It also warned on Wednesday of military action if anyone tries to retrieve debris from the rocket.

U.S. and South Korean military officials said the missile, known as the Taepodong-2, crashed down into the sea and no satellite was deployed during its 3,200 km (2,000 mile) flight over Japan that ended in the Pacific Ocean.

The North's KCNA news agency quoted a military spokesman as saying Japan's attempt to find booster stages that splashed down in waters off its coasts was an intolerable military provocative act of infringing upon its (North Korea's) sovereignty and would be met by an appropriate response.

Diplomats have said China and Russia would probably accept a Security Council warning to Pyongyang urging it to comply with U.N. resolutions and return to the six-nation talks aimed at dismantling North Korea's nuclear arms program.

But they would be opposed to a binding resolution intended to punish Pyongyang. The United States and Japan would like a resolution that expands existing financial sanctions, which have been criticized for lack of enforcement.

Beijing, the nearest North Korea has to a major ally and concerned about the stability of its unpredictable neighbor, has said any U.N. reaction must be cautious and proportionate.

Russian Foreign Minister Sergei Lavrov said the threat of sanctions against North Korea was counter-productive.

North Korea said it had the right to deploy a satellite, which it says is circling the globe playing revolutionary songs, as a part of a peaceful space program.

PATRIOTIC FERVOUR

Analysts said North Korea went ahead with the launch knowing that it would not suffer serious international punishment, while leader Kim Jong-il would see an enormous boost at home for the defiant act celebrated as a triumph of his state's might.

The successful launching of the satellite ... is not a mere fruition of wisdom and talent but a fierce confrontation with those who disliked it, KCNA said in a separate report.

Kim is expected to ride a wave of patriotic fervor generated by the launch at the annual meeting of the North's rubber stamp parliament on Thursday.

The Supreme People's Assembly meeting, where a new pecking order for communist party cadres will be unveiled, is expected to show that Kim, 67, has recovered from a suspected stroke last August and is fully in control of Asia's only communist dynasty.

In its only previous test in 2006, the rocket exploded seconds after launch.
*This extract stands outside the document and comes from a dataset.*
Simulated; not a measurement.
{"formula": "AgTaO3", "space_group": "R-3c", "property": "point defect", "of": {"defect": "Ta vacancy"}, "method": {"name": "HSE06 supercell at one k-point, with the atoms held where r²SCAN left them after a search in PBEsol, and corrected for its size", "program": "VASP 6.6.1, with our DFT code for the band gap and the permittivities, and pydefect 0.10.1 for the correction"}, "notes": ["Each charge's spin was chosen at a k-point that splits degenerate levels, and in PBEsol unless another came close there, so a higher one may be the true one.", "The remaining notes are on the crystal's structure and ground state.", "r²SCAN puts Cu's and Ag's filled d levels too high, so such a compound's gap is typically 0.8 to 1.5 eV too narrow, and can close."], "caution": "Some of these results are doubtful; see the notes after them.", "values": {"host_band_gap_eV": 3.37, "stable_charges": [3, -3, -4, -5], "transition_levels": [{"charges": "+3/-3", "above_valence_band_eV": 0.91, "below_conduction_band_eV": 2.46}, {"charges": "-3/-4", "above_valence_band_eV": 1.05, "below_conduction_band_eV": 2.33}, {"charges": "-4/-5", "above_valence_band_eV": 1.13, "below_conduction_band_eV": 2.25}]}, "structure": {"cell": {"a": 5.522, "c": 13.763}, "sites": [["Ag", "6a", 0, 0, 0.25], ["Ta", "6b", 0, 0, 0], ["O", "18e", 0.442, 0, 0.25]], "relaxed_in": "r²SCAN", "starting_structure": "a calculated one from the Materials Project"}, "ground_state": {"method": "r²SCAN", "program": "our DFT code", "energy_above_hull_meV_per_atom": 0, "magnetic_order": "none"}, "notes_on_the_results": {"notes": ["Charges from +3 to −5 were calculated, in a supercell of 60 atoms whose images lie 9.6 Å apart. There, at one mean-value k-point, away from Γ, VASP relaxed 65 defect structures with PBEsol, and then, with r²SCAN, the best at each charge that the defect held. A relaxation stops, often at its first step in the second functional, once it is predicted to gain under 4 meV more in the first or 8 meV in the second, and that gain is counted. One that runs out of steps may have up to 50 meV left. The size correction (after Kumagai and Oba) uses a static permittivity taken as over 200. In our DFT code's perturbation theory with r²SCAN a polar vibration is too near zero in frequency to fix the permittivity, and that vibration is taken as real and very soft.", "VASP then ran HSE06 on ten of the defect's structures and on the perfect cell, with the atoms held. Those are the states that were stable in r²SCAN or might become so, and the hybrid hasn't tested any other charge. The valence-band top is the perfect cell's highest level, moved by r²SCAN's step from its k-point to the true top, and the gap of 3.4 eV is HSE06's by our DFT code. These values leave out spin–orbit coupling, which narrows the ground state's gap by 0.06 eV.", "As the Fermi level rises through the gap, the defect's charge goes from +3 to −3, then −4, then −5. (+3/−3) lies 0.91 eV above the valence-band top and 2.46 eV below the conduction-band bottom. It takes more than one electron at once (negative U), and there the charge +2 lies 0.33 eV higher, +1 lies 0.27 eV higher, 0 lies 0.37 eV higher, −1 lies 0.28 eV higher and −2 lies 0.15 eV higher. (−3/−4) lies 1.05 eV above the valence-band top and 2.33 eV below the conduction-band bottom. (−4/−5) lies 1.13 eV above the valence-band top and 2.25 eV below the conduction-band bottom.", "Counting from the valence-band top, the study from r²SCAN's energies, in the same gap, has (+3/−1) at 1.24 eV; (−1/−2) at 1.26 eV; (−2/−3) at 1.27 eV; (−3/−5) at 1.40 eV.", "At a charge of −5, its 6 nearest O (at first 1.99 Å away) move about 0.2 Å outwards. At a charge of −4, with one unpaired electron and 62% of the atoms' spin on one Ag and one O, its 6 nearest O (at first 1.99 Å away) move about 0.2 Å outwards. At a charge of −3, with two unpaired electrons and 59% of the atoms' spin on two Ag and two O, its 6 nearest O (at first 1.99 Å away) move about 0.2 Å outwards. At a charge of +3, with four unpaired electrons and 68% of the atoms' spin on four O and four Ag, its 6 nearest O (at first 1.99 Å away) move about 0.15 Å outwards.", "At a charge of +3, HSE06 leaves a force of 0.7 eV/Å, net of any in the perfect cell, on an atom, so that state might gain up to some tenths of an eV by relaxing.", "At a charge of −3 or above, the vacancy's holes can bond the anions around it in many ways. So further starting structures brought those anions together, or moved one towards the empty site. The most promising new structures, if any, were also relaxed in r²SCAN, and count where it finds them clearly lower. A still lower one isn't ruled out. At a charge of −5 the correction for the cell's size is 1.4 eV. It takes the charge as a point, and hasn't been tested here at so high a charge, so what rests on that state is less sure than usual.", "In r²SCAN another spin lay about as low at a charge of −1 and −2. The hybrid wasn't run with that spin, so such a charge may be more stable than it seems here.", "The charge −4 is stable by only 0.04 eV, which is within this method's error, so it may not be stable at all. In such a compound of Ta, HSE06's gap may be too wide as well as too narrow, and the levels' depths err with it."], "on_the_method": {"known_error": "This sort of defect wasn't checked systematically, but donors' levels deeper than 0.1 eV were 0.3 eV from measured ones on average, and anion vacancies' 0.5 eV."}}, "run_times": {"this_property": ["Our DFT code, HSE06 single point with band energies (10 atoms, 4×4×4 k-mesh, bands at 2 k-points): 22 s on 16 vCPUs (AMD EPYC).", "Our DFT code, r²SCAN single point with band energies (10 atoms, 196 k-points, bands at 4 k-points): 9 s on 4 vCPUs (AMD EPYC).", "Our DFT code, r²SCAN DFPT Γ-point phonons, permittivity and Born charges with their ground state (10 atoms, 5×5×5 k-mesh, further k-points of its own for the field's response): 20 s on 16 vCPUs (AMD EPYC).", "Our DFT code, r²SCAN DFPT Γ-point phonons with their ground state (10 atoms, 8×8×8 k-mesh): 35 s on 16 vCPUs (AMD EPYC).", "pydefect, finite-size charge corrections, 91 runs: 1 to 4 s each on 4 vCPUs, summing to 3.3 min.", "Its runs, timed or not, include those on the perfect crystal, and the semilocal search for the defect's structures."]}}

This time, despite its technical failure, analysts said the launch showed that the impoverished North had greatly increased the range of its missiles but may be years away from building one to threaten the United States.

The repeated failures, or half-success depending on one's perspective, indicate North Korea clearly lacks rocket stage separation technology and stable high-altitude flight capabilities, said Rim Chun-taek, a professor at the Korea Advanced Institute of Science and Technology in the department of aerospace engineering.